PROBLEM REQUIREMENTS:
According to the passage on cold start on a B1 Linux App Service plan, what approximate value does the flowchart give for the App startup_duration metric?

EXERCISE PASSAGE:
━━━━━━━━━━
Links are listed in Sources.
2) Hypothesis¶
2.1 Formal hypothesis statement¶
On a B1 Linux App Service plan, cold start adds measurable latency to lifecycle readiness after restart, with the majority of time spent in container/application initialization rather than in the first user HTTP request itself.
2.2 Causal chain¶
flowchart TD
A[Restart or deployment trigger] --> B[Container lifecycle starts]
B --> C[Runtime and app initialization]
C --> D[Warm-up probe loop]
D --> E[Site enters Started state]
E --> F[First customer request]
F --> G[Observed HTTP latency]
C --> H["App startup_duration metric (~31s)"]
D --> I[Platform warm-up success signal]
G --> J[Request-level TimeTaken in HTTP logs] 2.3 Proof criteria¶
All of the following support the hypothesis:
- Startup telemetry (
/diag/stats,/timing) shows ~30+ second app initialization. - Platform logs include explicit startup lifecycle and probe success events.
━━━━━━━━━━
AVAILABLE DATA:
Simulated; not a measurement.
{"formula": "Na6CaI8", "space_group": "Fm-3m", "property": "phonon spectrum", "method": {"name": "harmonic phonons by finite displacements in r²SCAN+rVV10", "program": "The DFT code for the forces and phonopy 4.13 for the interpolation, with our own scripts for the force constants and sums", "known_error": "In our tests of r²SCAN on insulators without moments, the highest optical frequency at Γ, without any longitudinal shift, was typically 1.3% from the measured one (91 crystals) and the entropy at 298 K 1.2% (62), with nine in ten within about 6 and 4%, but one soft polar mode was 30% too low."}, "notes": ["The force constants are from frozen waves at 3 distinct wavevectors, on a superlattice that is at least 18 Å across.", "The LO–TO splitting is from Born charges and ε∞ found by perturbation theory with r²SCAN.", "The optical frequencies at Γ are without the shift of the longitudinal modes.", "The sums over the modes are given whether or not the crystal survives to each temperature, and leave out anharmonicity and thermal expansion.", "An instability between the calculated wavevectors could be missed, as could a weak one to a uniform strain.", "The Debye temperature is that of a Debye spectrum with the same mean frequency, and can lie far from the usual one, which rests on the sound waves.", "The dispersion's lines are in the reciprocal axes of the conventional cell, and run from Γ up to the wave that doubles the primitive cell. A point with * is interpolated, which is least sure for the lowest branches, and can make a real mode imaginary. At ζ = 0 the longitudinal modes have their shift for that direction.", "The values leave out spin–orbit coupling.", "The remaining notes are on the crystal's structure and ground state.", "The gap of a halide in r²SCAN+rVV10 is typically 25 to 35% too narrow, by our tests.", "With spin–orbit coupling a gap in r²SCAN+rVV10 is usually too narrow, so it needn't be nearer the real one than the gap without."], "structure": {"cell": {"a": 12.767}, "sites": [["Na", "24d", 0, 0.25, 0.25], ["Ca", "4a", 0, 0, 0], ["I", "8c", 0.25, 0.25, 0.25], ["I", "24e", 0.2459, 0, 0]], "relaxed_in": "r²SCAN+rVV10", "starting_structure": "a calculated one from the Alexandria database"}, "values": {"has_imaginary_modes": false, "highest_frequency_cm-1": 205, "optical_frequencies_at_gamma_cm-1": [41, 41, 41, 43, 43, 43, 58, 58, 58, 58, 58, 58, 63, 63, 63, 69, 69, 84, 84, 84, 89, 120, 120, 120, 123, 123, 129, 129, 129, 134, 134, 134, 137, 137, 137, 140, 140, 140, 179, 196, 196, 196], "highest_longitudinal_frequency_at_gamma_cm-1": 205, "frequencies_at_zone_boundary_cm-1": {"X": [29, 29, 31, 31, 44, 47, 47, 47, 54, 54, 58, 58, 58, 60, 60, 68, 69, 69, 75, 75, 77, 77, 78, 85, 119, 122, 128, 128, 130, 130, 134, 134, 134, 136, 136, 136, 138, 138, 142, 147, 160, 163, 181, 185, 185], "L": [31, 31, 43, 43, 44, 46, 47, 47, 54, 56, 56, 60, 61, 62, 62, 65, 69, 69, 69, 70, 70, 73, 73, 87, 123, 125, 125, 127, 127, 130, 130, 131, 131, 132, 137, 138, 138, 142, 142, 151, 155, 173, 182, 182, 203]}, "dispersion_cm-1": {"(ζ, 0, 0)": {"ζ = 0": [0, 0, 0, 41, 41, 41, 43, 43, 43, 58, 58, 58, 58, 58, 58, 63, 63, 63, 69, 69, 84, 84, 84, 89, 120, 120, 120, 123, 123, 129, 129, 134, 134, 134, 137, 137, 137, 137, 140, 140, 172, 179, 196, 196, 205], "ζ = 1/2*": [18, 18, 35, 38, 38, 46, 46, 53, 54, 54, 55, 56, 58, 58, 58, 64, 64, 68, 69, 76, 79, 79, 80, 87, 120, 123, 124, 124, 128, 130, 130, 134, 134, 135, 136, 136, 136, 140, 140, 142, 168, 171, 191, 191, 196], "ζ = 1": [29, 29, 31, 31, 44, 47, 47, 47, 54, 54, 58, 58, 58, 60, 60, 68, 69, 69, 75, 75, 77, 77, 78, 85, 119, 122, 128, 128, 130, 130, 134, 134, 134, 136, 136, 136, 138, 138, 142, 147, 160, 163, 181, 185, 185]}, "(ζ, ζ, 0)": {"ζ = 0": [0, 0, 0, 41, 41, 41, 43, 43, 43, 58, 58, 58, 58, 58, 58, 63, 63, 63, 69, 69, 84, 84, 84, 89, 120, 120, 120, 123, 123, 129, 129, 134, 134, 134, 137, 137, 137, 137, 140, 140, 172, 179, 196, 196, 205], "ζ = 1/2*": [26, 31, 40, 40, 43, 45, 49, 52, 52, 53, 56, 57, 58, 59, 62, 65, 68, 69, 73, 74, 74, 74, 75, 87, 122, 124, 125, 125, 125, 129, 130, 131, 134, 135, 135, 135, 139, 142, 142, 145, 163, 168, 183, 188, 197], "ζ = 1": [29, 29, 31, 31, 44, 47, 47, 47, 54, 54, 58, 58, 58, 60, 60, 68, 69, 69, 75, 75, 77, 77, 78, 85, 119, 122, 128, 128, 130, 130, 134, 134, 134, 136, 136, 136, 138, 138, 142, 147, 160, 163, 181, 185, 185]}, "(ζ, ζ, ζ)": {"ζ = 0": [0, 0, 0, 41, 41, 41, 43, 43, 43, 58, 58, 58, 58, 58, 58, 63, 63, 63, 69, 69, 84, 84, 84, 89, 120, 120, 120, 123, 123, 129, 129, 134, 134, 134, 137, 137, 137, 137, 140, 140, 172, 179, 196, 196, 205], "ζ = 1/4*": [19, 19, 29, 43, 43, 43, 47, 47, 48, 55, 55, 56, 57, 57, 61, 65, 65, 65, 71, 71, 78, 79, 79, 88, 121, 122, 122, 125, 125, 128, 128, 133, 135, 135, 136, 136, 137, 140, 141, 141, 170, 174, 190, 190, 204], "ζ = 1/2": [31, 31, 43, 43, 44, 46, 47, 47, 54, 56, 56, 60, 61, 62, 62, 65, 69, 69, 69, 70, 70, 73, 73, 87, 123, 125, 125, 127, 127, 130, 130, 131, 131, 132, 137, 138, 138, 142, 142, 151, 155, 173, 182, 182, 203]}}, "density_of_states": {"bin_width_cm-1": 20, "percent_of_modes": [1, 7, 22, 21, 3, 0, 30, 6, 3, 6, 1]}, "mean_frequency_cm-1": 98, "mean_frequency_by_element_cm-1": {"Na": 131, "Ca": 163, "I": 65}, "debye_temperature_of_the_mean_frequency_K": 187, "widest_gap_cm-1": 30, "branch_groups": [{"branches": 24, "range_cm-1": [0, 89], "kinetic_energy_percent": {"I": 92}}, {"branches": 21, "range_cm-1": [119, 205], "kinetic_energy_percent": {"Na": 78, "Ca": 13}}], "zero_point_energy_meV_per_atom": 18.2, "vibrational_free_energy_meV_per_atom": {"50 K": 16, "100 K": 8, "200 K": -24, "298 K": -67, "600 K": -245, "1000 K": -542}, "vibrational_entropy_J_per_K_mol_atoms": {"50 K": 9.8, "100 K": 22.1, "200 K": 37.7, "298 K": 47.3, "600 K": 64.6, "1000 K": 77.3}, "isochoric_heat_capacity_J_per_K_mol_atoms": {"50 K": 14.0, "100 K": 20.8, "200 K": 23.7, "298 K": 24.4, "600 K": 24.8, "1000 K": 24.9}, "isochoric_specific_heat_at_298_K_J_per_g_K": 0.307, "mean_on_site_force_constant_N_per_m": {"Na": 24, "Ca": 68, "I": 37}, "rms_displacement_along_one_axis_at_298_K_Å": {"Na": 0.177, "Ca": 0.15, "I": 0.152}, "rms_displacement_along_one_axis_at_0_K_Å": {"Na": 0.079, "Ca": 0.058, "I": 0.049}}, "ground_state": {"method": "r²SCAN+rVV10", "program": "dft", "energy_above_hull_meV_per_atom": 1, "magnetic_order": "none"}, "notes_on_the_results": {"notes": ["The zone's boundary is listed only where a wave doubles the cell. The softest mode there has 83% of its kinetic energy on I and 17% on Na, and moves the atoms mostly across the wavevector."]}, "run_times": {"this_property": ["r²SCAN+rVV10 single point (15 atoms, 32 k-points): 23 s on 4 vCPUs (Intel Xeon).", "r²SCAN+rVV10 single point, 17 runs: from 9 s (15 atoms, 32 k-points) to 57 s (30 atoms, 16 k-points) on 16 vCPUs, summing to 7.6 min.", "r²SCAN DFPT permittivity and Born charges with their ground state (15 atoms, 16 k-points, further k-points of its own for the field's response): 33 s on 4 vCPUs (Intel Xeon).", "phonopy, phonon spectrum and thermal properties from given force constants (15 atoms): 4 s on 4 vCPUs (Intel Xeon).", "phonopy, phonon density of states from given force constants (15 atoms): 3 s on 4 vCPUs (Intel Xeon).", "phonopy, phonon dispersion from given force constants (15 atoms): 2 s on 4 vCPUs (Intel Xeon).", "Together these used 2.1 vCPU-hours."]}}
━━━━━━━━━━
EXERCISE ANSWER:
~31s